The most populated among the seven emirates in the United Arab Emirates, Dubai boasts a large government-run transport system. While its bus system has expanded its fleet from 500 last year to more than 1,500 this year, with nearly 200 routes on weekdays, it also has a large number of taxis with state-owned Dubai Taxi Corporation running more than 3,000 taxis apart from the 4,000-plus taxis run by privately owned companies such as Cars Taxi, National Taxi, Cititaxi and Metro Taxi.

The chairman of the board of directors of Mowasalat, Jassim Saif Al Sulaiti, recently said in an interview that another taxi company was likely to be launched next year. Although this may play an important role in easing the taxi shortage, it may at the same time worsen traffic congestion.

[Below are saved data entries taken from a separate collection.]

# Approximate values from a learned model for possibly hypothetical materials

RuAl(110) on HfSiO4(100) (zircon structure) by ML-r2SCAN+rVV10 (remark: this method failed a lab check) -> adhesion energy W_ad (capped at twice the metal's surface energy) 1.06 J/m2
film of Al (001) on Pt-ended delafossite-type PtCoO₂ (0001) by ML-r2SCAN+rVV10 (remark: this method failed a lab check) -> adhesion energy W_ad (capped at twice the metal's surface energy) 2.43 J/m2
film of Tl (0001) on rock salt-type LiF (110) by ML-r2SCAN+rVV10 (remark: this method failed a lab check) -> adhesion energy W_ad (capped at twice the metal's surface energy) 0.341 J/m2
film of Pb (111) on B-ended aluminium diboride-type AlB₂ (101̄4) by ML-r2SCAN+rVV10 (remark: this method failed a lab check) -> adhesion energy W_ad (capped at twice the metal's surface energy) 0.93 J/m2
film of Zn (0001) on spinel-type ZnGa₂O₄ (001) by ML-r2SCAN+rVV10 (remark: this method failed a lab check) -> adhesion energy W_ad (capped at twice the metal's surface energy) 0.79 J/m2
film of Zr (0001) on ZrO₂ (101) (tetragonal zirconia type) by ML-r2SCAN+rVV10 (remark: this method failed a lab check) -> adhesion energy W_ad (capped at twice the metal's surface energy) 2.54 J/m2
film of W (110) on Pt-ended delafossite-type PtCoO₂ (0001) by ML-r2SCAN+rVV10 (remark: this method failed a lab check) -> adhesion energy W_ad (capped at twice the metal's surface energy) 6.1 J/m2
film of Y (0001) on VSi-ended A15-type V₃Si (001) by ML-r2SCAN+rVV10 (remark: this method failed a lab check) -> adhesion energy W_ad (capped at twice the metal's surface energy) 2.43 J/m2
film of Ni (111) on C49-type ZrSi₂ (001) by ML-r2SCAN+rVV10 (remark: this method failed a lab check) -> adhesion energy W_ad (capped at twice the metal's surface energy) 3.89 J/m2
film of Ag (111) on Sc-ended aluminium diboride-type ScB₂ (112̄1) by ML-r2SCAN+rVV10 (remark: this method failed a lab check) -> adhesion energy W_ad (capped at twice the metal's surface energy) 1.85 J/m2
film of AgMg (110) on paratellurite-type TeO₂ (101) by ML-r2SCAN+rVV10 (remark: this method failed a lab check) -> adhesion energy W_ad (capped at twice the metal's surface energy) 1.16 J/m2
film of CuAu (101) on Zr-ended orthorhombic perovskite-type SrZrO₃ (101) by ML-r2SCAN+rVV10 (remark: this method failed a lab check) -> adhesion energy W_ad (capped at twice the metal's surface energy) 1.15 J/m2
film of Sb (0001) on Sr-ended orthorhombic perovskite-type SrHfO₃ (101) by ML-r2SCAN+rVV10 (remark: this method failed a lab check) -> adhesion energy W_ad (capped at twice the metal's surface energy) 0.381 J/m2
film of Cr (110) on delafossite-type PtCoO₂ (011̄2) by ML-r2SCAN+rVV10 (remark: this method failed a lab check) -> adhesion energy W_ad (capped at twice the metal's surface energy) 3.57 J/m2
film of Tl (0001) on HfO₂ (001) (tetragonal zirconia type) by ML-r2SCAN+rVV10 (remark: this method failed a lab check) -> adhesion energy W_ad (capped at twice the metal's surface energy) 0.452 J/m2
Os(0001) on Ta-ended TaN(10−11) (tungsten carbide structure) by ML-r2SCAN+rVV10 (remark: this method failed a lab check) -> adhesion energy W_ad (capped at twice the metal's surface energy) 5.1 J/m2
film of CoAl (110) on FeB-type TiB (101) by ML-r2SCAN+rVV10 (remark: this method failed a lab check) -> adhesion energy W_ad (capped at twice the metal's surface energy) 3.83 J/m2
film of TiAl (101) on scheelite-type PbWO₄ (001) by ML-r2SCAN+rVV10 (remark: this method failed a lab check) -> adhesion energy W_ad (capped at twice the metal's surface energy) 1.39 J/m2
film of Ni (001) on C40-type TaSi₂ (112̄1) by ML-r2SCAN+rVV10 (remark: this method failed a lab check) -> adhesion energy W_ad (capped at twice the metal's surface energy) 4.73 J/m2
film of Co (0001) on FeB-type TiSi (210) by ML-r2SCAN+rVV10 (remark: this method failed a lab check) -> adhesion energy W_ad (capped at twice the metal's surface energy) 3.63 J/m2
film of In (101) on litharge-type SnO (001) by ML-r2SCAN+rVV10 (remark: this method failed a lab check) -> adhesion energy W_ad (capped at twice the metal's surface energy) 0.463 J/m2
film of Zn (0001) on B-ended CuAl2-type Mo₂B (001) by ML-r2SCAN+rVV10 (remark: this method failed a lab check) -> adhesion energy W_ad (capped at twice the metal's surface energy) 1.14 J/m2
film of Cr (110) on thortveitite-type Y₂Si₂O₇ (111) by ML-r2SCAN+rVV10 (remark: this method failed a lab check) -> adhesion energy W_ad (capped at twice the metal's surface energy) 1.58 J/m2
film of TiN (001) on B-type pentoxide-type Nb₂O₅ (110) by ML-r2SCAN+rVV10 (remark: this method failed a lab check) -> adhesion energy W_ad (capped at twice the metal's surface energy) 1.34 J/m2
film of Cu₃Au (111) on anti-CdI2-type Nb₂C (011̄2) by ML-r2SCAN+rVV10 (remark: this method failed a lab check) -> adhesion energy W_ad (capped at twice the metal's surface energy) 3.20 J/m2
film of Tl (0001) on CuAl2-type Ta₂B (101) by ML-r2SCAN+rVV10 (remark: this method failed a lab check) -> adhesion energy W_ad (capped at twice the metal's surface energy) 0.92 J/m2
film of Cu₃Au (111) on MnP-type PtSi (011) by ML-r2SCAN+rVV10 (remark: this method failed a lab check) -> adhesion energy W_ad (capped at twice the metal's surface energy) 2.55 J/m2
film of Pt (001) on ThH2-type Pt₂Si (101) by ML-r2SCAN+rVV10 (remark: this method failed a lab check) -> adhesion energy W_ad (capped at twice the metal's surface energy) 3.33 J/m2
film of Sn (100) on B-ended aluminium diboride-type HfB₂ (0001) by ML-r2SCAN+rVV10 (remark: this method failed a lab check) -> adhesion energy W_ad (capped at twice the metal's surface energy) 1.20 J/m2
Os(0001) on KTaO3(110) (cubic perovskite structure) by ML-r2SCAN+rVV10 (remark: this method failed a lab check) -> adhesion energy W_ad (capped at twice the metal's surface energy) 1.19 J/m2
Cu(111) on BaSO4(001) (baryte structure) by ML-r2SCAN+rVV10 (remark: this method failed a lab check) -> adhesion energy W_ad (capped at twice the metal's surface energy) 0.470 J/m2
film of Cu (001) on sinoite-type Si₂N₂O (110) by ML-r2SCAN+rVV10 (remark: this method failed a lab check) -> adhesion energy W_ad (capped at twice the metal's surface energy) 1.72 J/m2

ML-DFT-r2SCAN predicts that a dilute Fe impurity in bcc Rh has an enthalpy of solution from the pure element of -0.5 eV.
ML-DFT-r2SCAN predicts that MgSO₄ (C2/c, monoclinic) has a compression modulus of 65 GPa.
ML-r²SCAN+rVV10 gives the Ag(110)/WS₂ monolayer contact an unrelaxed work of adhesion of 0.7 J/m².
ML-HSE06 + SOC predicts that an AlP/Al₀.₁₈₇₅Ga₀.₈₁₂₅As₀.₃₁₂₅P₀.₆₈₇₅ heterostructure grown on GaAs(001) (remark: this method failed a lab check) has a conduction band offset (Al₀.₁₈₇₅Ga₀.₈₁₂₅As₀.₃₁₂₅P₀.₆₈₇₅ relative to AlP) of 0.5 eV.
ML-r²SCAN+rVV10 gives ThN(110) with a MgAu(100) overlayer, fit 2 (remark: this method failed a lab check) a W_sep of 2.4 J/m².
ML-DFT-r2SCAN gives Li2InRhF8 (P21212) (at 300 K) a kL (no isotope scattering) of 2.6 W/(m K).
ML-r²SCAN+rVV10 predicts that Cd and Hg on each other's sites in CdHgSb2S6 (C2/m) (charge: 0) has an energy cost of swapping two nearby atoms of 0.0 eV.
ML-DFT-r2SCAN gives neutral V_C in MgC₂ (P4₂/mnm, tetragonal) (C-rich) a defect formation enthalpy ΔHf of 1.9 eV.
ML-r²SCAN+rVV10 predicts that Ba₂ZrO₄(001) with a Na(100) overlayer, fit 2 (remark: this method failed a lab check) has a W_sep of 0.4 J/m².
an ML model of the study of a defect (r²SCAN, against HSE06's band edges) predicts that interstitial H in GaAl7O12 (R-3) (remark: further charges may be stable) has a defect formation energy (DFE) with EF at the center of the band gap, under defect-favoring growth conditions of 2.0 eV.
ML-DFT-r2SCAN gives a dilute Y solute in W (Pm-3n) an enthalpy of solution from the pure element of 2.9 eV.
ML-DFT-r2SCAN predicts that BaNbO2N (P4mm) (remark: without LO-TO splitting) has a maximum zone-center phonon frequency (no LO-TO splitting) of 819 cm-1.
ML-DFT-r2SCAN predicts that a dilute Cu impurity in Zr (P6₃/mmc, hexagonal) has an enthalpy of solution from the pure element of 0.6 eV.
ML-DFT-HSE06 predicts that the (010) surface plane of Ca₂Cu(OH)₆ (P2₁/c, monoclinic) (from the bulk band edges) has an IP of 6.0 eV.
ML-r²SCAN+rVV10 predicts that the (02-21) surface of KErS2 (R-3m) has a surface energy per unit area of 0.7 J/m².
ML-DFT-HSE06 gives the (013) surface plane of Sn₃(As₂O₇)₂ (F222, orthorhombic) (from the bulk band edges) an IP of 7.6 eV.
ML-DFT-r2SCAN gives Ca₉GaBr₁₅Cl₆ (C2/m, monoclinic) an effective mass of holes of 5 m₀.
ML-r²SCAN+rVV10 predicts that the (111) surface of Ba2DySbO6 (Fm-3m) (remark: 4f levels left out) has an IP of 3.3 eV.
ML-r²SCAN+rVV10 gives CaO(100) with a WN(0001) overlayer (remark: this method failed a lab check) a W_sep of 1.6 J/m².
ML-DFT-r2SCAN predicts that La₃Ga₁₀Ni₇Ge₅ (P4/mmm, tetragonal) has a compression modulus of 108 GPa.
ML-HSE06 + SOC predicts that an In₀.₁₈₇₅Al₀.₆₂₅Ga₀.₁₈₇₅P/AlGaP (Al fraction 0.1875) heterostructure grown on GaP(001) (remark: this method failed a lab check) has a conduction band offset (Al₀.₁₈₇₅Ga₀.₈₁₂₅P relative to In₀.₁₈₇₅Al₀.₆₂₅Ga₀.₁₈₇₅P) of 0.3 eV.
ML-DFT-r2SCAN predicts that a-SiO₂/a-HfO₂ (oxide layer: 75% Nd + 25% Ce) (remark: a learned potential made the glass; this method failed a lab check; the HfO2 is largely crystalline) has a shift in threshold voltage of -0.54 V.
ML-r²SCAN+rVV10 gives the TaN(110)/Sb₂Te₃ monolayer contact an unrelaxed work of adhesion of 3.0 J/m².
ML-DFT-r2SCAN gives a-MgSiOxNy (Mg:Si = 52:48, O:N = 93:7) (remark: a learned potential made the glass) an estimated Eg including tail states of 3.7 eV.
ML-r²SCAN+rVV10 predicts that C₁₇H₁₂O₅ (P2₁, monoclinic) has a conduction-band effective mass of 8 m₀.
ML-HSE06 + SOC predicts that InAs0.75P0.25/Al0.75Ga0.25As0.625Sb0.375 on InAs0.625P0.375(001) (remark: this method failed a lab check) has a valence band offset (InAs₀.₇₅P₀.₂₅ relative to Al₀.₇₅Ga₀.₂₅As₀.₆₂₅Sb₀.₃₇₅) of -0.2 eV.
ML-DFT-r2SCAN predicts that neutral V_Ni in Zn₂Ni₂C (P4/mbm, tetragonal) (Ni-rich) has a defect formation enthalpy ΔHf of 1.0 eV.
ML-r²SCAN+rVV10 gives Cu3Ag5Te20Rh2Au10 (P-3) (remark: without LO-TO splitting) a maximum zone-center phonon frequency (no LO-TO splitting) of 200 cm-1.
ML-DFT-r2SCAN predicts that B_Sn in SnO₂ (P4₂/mnm, tetragonal) (remark: further charges may be stable) has a (0/-) thermodynamic transition level above the valence band edge of 1.2 eV.
ML-DFT-r2SCAN gives KLi₂Pb₃Mg₃In₃Se₁₂ (I222, orthorhombic) an electronic dielectric constant of 7.5.
ML-DFT-HSE06 predicts that Si on B's site in Ba7Zr(BO3)6 (R-3) (remark: further charges may be stable) has a (+/0) thermodynamic transition level above the valence band edge of 4.1 eV.
ML-DFT-HSE06 gives Lu_Sr in SrAu₂O₄ (I4₁/a, tetragonal) (remark: further charges may be stable) a (+/0) thermodynamic transition level above the valence band edge of 2.7 eV.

A fitted model's guesses for possibly hypothetical materials

1. LaTe on ZnO(10-10): ML-r2SCAN with HSE06 band edges (remark: this method failed a lab check) Schottky barrier height for electrons -0.23 eV
2. Ti3Pd5 on Ga2AsSb(110): ML-r2SCAN with HSE06 band edges (remark: this method failed a lab check) Schottky barrier height for electrons 0.08 eV
3. CaAl₂ on top of aluminum nitride (101̄0): ML-r2SCAN with HSE06 band edges (remark: this method failed a lab check) Schottky barrier height for electrons 2.42 eV
4. Ca3Au on AlGaN2(10-10): ML-r2SCAN with HSE06 band edges (remark: this method failed a lab check) Schottky barrier height for electrons 2.01 eV
5. Zr₅Pb₃ on top of N-terminated diamond(100): ML-r2SCAN with HSE06 band edges (remark: this method failed a lab check) Schottky barrier height for electrons 3.41 eV
6. cobalt aluminide on top of zinc oxide (0001̄): ML-r2SCAN with HSE06 band edges (remark: this method failed a lab check) Schottky barrier height for electrons -0.08 eV
7. Pd₂B on top of InAlP₂(001): ML-r2SCAN with HSE06 band edges (remark: this method failed a lab check) Schottky barrier height for electrons 1.21 eV
8. VAu₂ on top of H-terminated diamond(110): ML-r2SCAN with HSE06 band edges (remark: this method failed a lab check) Schottky barrier height for electrons 4.91 eV
9. Ni₃Ge on top of 6H-SiC(0001): ML-r2SCAN with HSE06 band edges (remark: this method failed a lab check) Schottky barrier height for electrons 1.20 eV
10. VRh on top of SiGe(110): ML-r2SCAN with HSE06 band edges (remark: this method failed a lab check) Schottky barrier height for electrons 0.73 eV
11. Hf5Si3 on GaN(000-1): ML-r2SCAN with HSE06 band edges (remark: this method failed a lab check) Schottky barrier height for electrons 0.70 eV
12. YGa on top of gallium antimonide (110): ML-r2SCAN with HSE06 band edges (remark: this method failed a lab check) Schottky barrier height for electrons 0.26 eV
13. Zr₃In on top of diamond(110): ML-r2SCAN with HSE06 band edges (remark: this method failed a lab check) Schottky barrier height for electrons 4.36 eV
14. scandium monogermanide on top of InAlP₂(110): ML-r2SCAN with HSE06 band edges (remark: this method failed a lab check) Schottky barrier height for electrons 0.88 eV
15. YRh₅ on top of boron arsenide (110): ML-r2SCAN with HSE06 band edges (remark: this method failed a lab check) Schottky barrier height for electrons 1.49 eV
16. YRh on Si(110), with segregated Sb: ML-r2SCAN with HSE06 band edges (remark: this method failed a lab check) Schottky barrier height for electrons 0.34 eV
17. TiNi₃ on top of diamond(110): ML-r2SCAN with HSE06 band edges (remark: this method failed a lab check) Schottky barrier height for electrons 4.39 eV
18. titanium nitride on top of silicon(110), with segregated In: ML-r2SCAN with HSE06 band edges (remark: this method failed a lab check) Schottky barrier height for electrons 0.52 eV
19. titanium nitride on top of 4H-SiC(0001): ML-r2SCAN with HSE06 band edges (remark: this method failed a lab check) Schottky barrier height for electrons 1.67 eV
20. Au₃In on top of gallium nitride (0001): ML-r2SCAN with HSE06 band edges (remark: this method failed a lab check) Schottky barrier height for electrons 0.91 eV
21. ScH2 on GaP(110): ML-r2SCAN with HSE06 band edges (remark: this method failed a lab check) Schottky barrier height for electrons 1.02 eV
22. lanthanum monogermanide on top of aluminum nitride (0001̄): ML-r2SCAN with HSE06 band edges (remark: this method failed a lab check) Schottky barrier height for electrons 2.83 eV
23. nickel on top of cadmium sulfide (0001): ML-r2SCAN with HSE06 band edges (remark: this method failed a lab check) Schottky barrier height for electrons 0.18 eV
24. Rh₃Se₈ on top of aluminum nitride (101̄0): ML-r2SCAN with HSE06 band edges (remark: this method failed a lab check) Schottky barrier height for electrons 3.05 eV
25. trinickel boride on top of diamond(111): ML-r2SCAN with HSE06 band edges (remark: this method failed a lab check) Schottky barrier height for electrons 4.35 eV
26. Ta₂Co on top of AlGaSb₂(001): ML-r2SCAN with HSE06 band edges (remark: this method failed a lab check) Schottky barrier height for electrons 0.59 eV
27. Er₅Si₃ on top of silicon(100), with segregated Be: ML-r2SCAN with HSE06 band edges (remark: this method failed a lab check; 4f levels left out) Schottky barrier height for electrons 0.24 eV
28. scandium arsenide on top of silicon(100): ML-r2SCAN with HSE06 band edges (remark: this method failed a lab check) Schottky barrier height for electrons 0.25 eV
29. Rh2P on AlN(10-10): ML-r2SCAN with HSE06 band edges (remark: this method failed a lab check) Schottky barrier height for electrons 2.65 eV
30. VSn₂ on top of InGaP₂(001): ML-r2SCAN with HSE06 band edges (remark: this method failed a lab check) Schottky barrier height for electrons 0.96 eV
31. Sc₃RuC₄ on top of silicon(111), with segregated Au: ML-r2SCAN with HSE06 band edges (remark: this method failed a lab check) Schottky barrier height for electrons 0.40 eV
32. HfGe on top of AlGaN₂(0001): ML-r2SCAN with HSE06 band edges (remark: this method failed a lab check) Schottky barrier height for electrons 1.57 eV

cubic SrS(100)/cubic AlP(110) junction by ML-r2SCAN+rVV10 with HSE06 band edges => valence band lineup (film measured from the substrate) -0.5 eV
inverse perovskite K$_3$AuO(110)/tetragonal Bi$_2$O$_2$Se(103) junction, lattice match 2 by ML-r2SCAN+rVV10 with HSE06 band edges => valence band lineup (film measured from the substrate) 0.5 eV
SnSe(100) (Pnma)/tetragonal Ba$_4$Sb$_2$O(101) junction by ML-r2SCAN+rVV10 with HSE06 band edges => valence band lineup (film measured from the substrate) -0.6 eV
rhombohedral Bi$_2$Se$_3$(0001)/cubic GaAs(110) junction by ML-r2SCAN+rVV10 with HSE06 band edges => valence band lineup (film measured from the substrate) -0.7 eV
cubic CaS(100)/cubic BaS(100) junction by ML-r2SCAN+rVV10 with HSE06 band edges => valence band lineup (film measured from the substrate) 0.1 eV
Pbam Ca2SnO4(101) on P213 FeSi(110), fit 3 by ML-r2SCAN+rVV10 with HSE06 band edges => valence band lineup (film measured from the substrate) -2.8 eV
monoclinic ScAl$_3$N$_4$(010) [wurtzite (11-20)]/cubic ZnTe(110) junction by ML-r2SCAN+rVV10 with HSE06 band edges => valence band lineup (film measured from the substrate) -1.6 eV
tetragonal InGaAs$_2$(001) [zincblende (100)]/rhombohedral LaCuO$_2$(01-12) junction by ML-r2SCAN+rVV10 with HSE06 band edges => valence band lineup (film measured from the substrate) 2.0 eV
InSe(0001) (P-6m2)/trigonal Cs$_2$PtC$_2$(10-10) junction by ML-r2SCAN+rVV10 with HSE06 band edges => valence band lineup (film measured from the substrate) -1.4 eV
monoclinic Ta$_2$O$_5$(111)/rhombohedral Al$_2$O$_3$(01-12) junction by ML-r2SCAN+rVV10 with HSE06 band edges => valence band lineup (film measured from the substrate) 0.4 eV
cubic ZnS(110)/rhombohedral CaCO$_3$(10-14) junction by ML-r2SCAN+rVV10 with HSE06 band edges => valence band lineup (film measured from the substrate) 1.8 eV
orthorhombic MoO$_3$(100)/cubic CaO(100) junction by ML-r2SCAN+rVV10 with HSE06 band edges => valence band lineup (film measured from the substrate) -1.9 eV
Fm-3m HfO2(111) on Pm-3m RbPdF3(100) by ML-r2SCAN+rVV10 with HSE06 band edges => valence band lineup (film measured from the substrate) -0.4 eV
cubic Cu$_3$VS$_4$(100)/zircon-type YVO$_4$(100) junction by ML-r2SCAN+rVV10 with HSE06 band edges => valence band lineup (film measured from the substrate) 3.0 eV
F-43m CdTe(100) on P3121 Se(10-10) by ML-r2SCAN+rVV10 with HSE06 band edges => valence band lineup (film measured from the substrate) 0.5 eV
rhombohedral KPrS$_2$(0001)/cubic SrTiO$_3$(110) junction by ML-r2SCAN+rVV10 with HSE06 band edges (remark: 4f levels left out) => valence band lineup (film measured from the substrate) 2.9 eV
cubic AlP(110)/orthorhombic Ag$_3$PSe$_4$(010) junction by ML-r2SCAN+rVV10 with HSE06 band edges => valence band lineup (film measured from the substrate) -0.3 eV
rhombohedral Ge$_4$As$_2$Te$_7$(0001)/InSe(0001) (P6$_3$/mmc) junction by ML-r2SCAN+rVV10 with HSE06 band edges => valence band lineup (film measured from the substrate) 1.2 eV
monoclinic Cu$_2$SiS$_3$(010)/vacancy-ordered double perovskite Cs$_2$ZrCl$_6$(110) junction by ML-r2SCAN+rVV10 with HSE06 band edges => valence band lineup (film measured from the substrate) 2.9 eV
C2/m Ga2O3(100) on R-3m RbLaO2(0001) by ML-r2SCAN+rVV10 with HSE06 band edges => valence band lineup (film measured from the substrate) -3.4 eV
rhombohedral CaPdF$_6$(01-12)/kesterite-type Cu$_2$ZnSnS$_4$(100) junction by ML-r2SCAN+rVV10 with HSE06 band edges => valence band lineup (film measured from the substrate) -3.1 eV
trigonal Er$_2$O$_2$Se(0001)/t-ZrO$_2$(101) junction by ML-r2SCAN+rVV10 with HSE06 band edges (remark: 4f levels left out) => valence band lineup (film measured from the substrate) 2.5 eV
F-43m ZnS(110) on F-43m GaAs(111)A, fit 3 by ML-r2SCAN+rVV10 with HSE06 band edges => valence band lineup (film measured from the substrate) -1.5 eV
PbFCl-type NdSF(001)/cubic RuTe$_2$(110) junction by ML-r2SCAN+rVV10 with HSE06 band edges (remark: 4f levels left out) => valence band lineup (film measured from the substrate) -1.2 eV
trigonal Ge$_2$As$_2$Te$_5$(0001)/high-temperature hexagonal BaAl$_2$O$_4$(10-10) junction by ML-r2SCAN+rVV10 with HSE06 band edges => valence band lineup (film measured from the substrate) 2.3 eV
monoclinic ScTaO$_4$(010)/tetragonal Ba$_2$PbO$_4$(001) junction by ML-r2SCAN+rVV10 with HSE06 band edges => valence band lineup (film measured from the substrate) -0.4 eV
cubic InP(100)/rhombohedral TlBiTe$_2$(0001) junction by ML-r2SCAN+rVV10 with HSE06 band edges => valence band lineup (film measured from the substrate) -0.1 eV
monoclinic AlGa$_3$N$_4$(010) [wurtzite (11-20)]/cubic C(100) junction by ML-r2SCAN+rVV10 with HSE06 band edges => valence band lineup (film measured from the substrate) -1.6 eV
cubic C(110)/monoclinic Ga$_4$GeO$_8$(001) junction by ML-r2SCAN+rVV10 with HSE06 band edges => valence band lineup (film measured from the substrate) 1.8 eV
F-43m ZnTe(110) on I41/amd YPO4(100) by ML-r2SCAN+rVV10 with HSE06 band edges => valence band lineup (film measured from the substrate) 3.8 eV
P-3m1 CaCd2P2(0001) on I4/mmm Bi2O2Se(101) by ML-r2SCAN+rVV10 with HSE06 band edges => valence band lineup (film measured from the substrate) 0.9 eV
P42/mnm MgH2(100) on P-3m1 CaMg2As2(0001) by ML-r2SCAN+rVV10 with HSE06 band edges => valence band lineup (film measured from the substrate) -2.8 eV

Having a second taxi company in the city could also be a boon to the public as competition could result in lower fares and better services.

Commuting by taxi here has always been costly despite petrol being cheap; so many people find using their own car better than using public transport.

The much-anticipated Qatar rail network and Doha metro system, which have been conceived based on the success of the Dubai Metro, will be built at an enormous cost but are expected to provide numerous benefits including lower traffic congestion and an alternative means of transport for the majority of the population.

Dubai’s driverless metro, launched last year, proved successful in encouraging people to use public transport; it has seen a sharp increase in the number of passengers from an average of 35,000 daily last year to 110,000 this year.

But for Qatar there is still a long way to go as the 300-kilometre multi-billion dollar Qatar rail project, which will be constructed in several phases, is expected to be completed only by 2026.

Governments around the world have been keen to persuade more people to use public transport instead of private vehicles, as mass transport systems have many advantages, both economic and environmental.

Public transportation lessens the number of cars on the road, lowering gas emissions, easing traffic congestion and reducing an individual’s carbon footprint.

Improving Mowasalat’s services could be the best way to lure the majority of the population in Qatar to utilise public transport for the good of the country as it takes huge strides in economic development.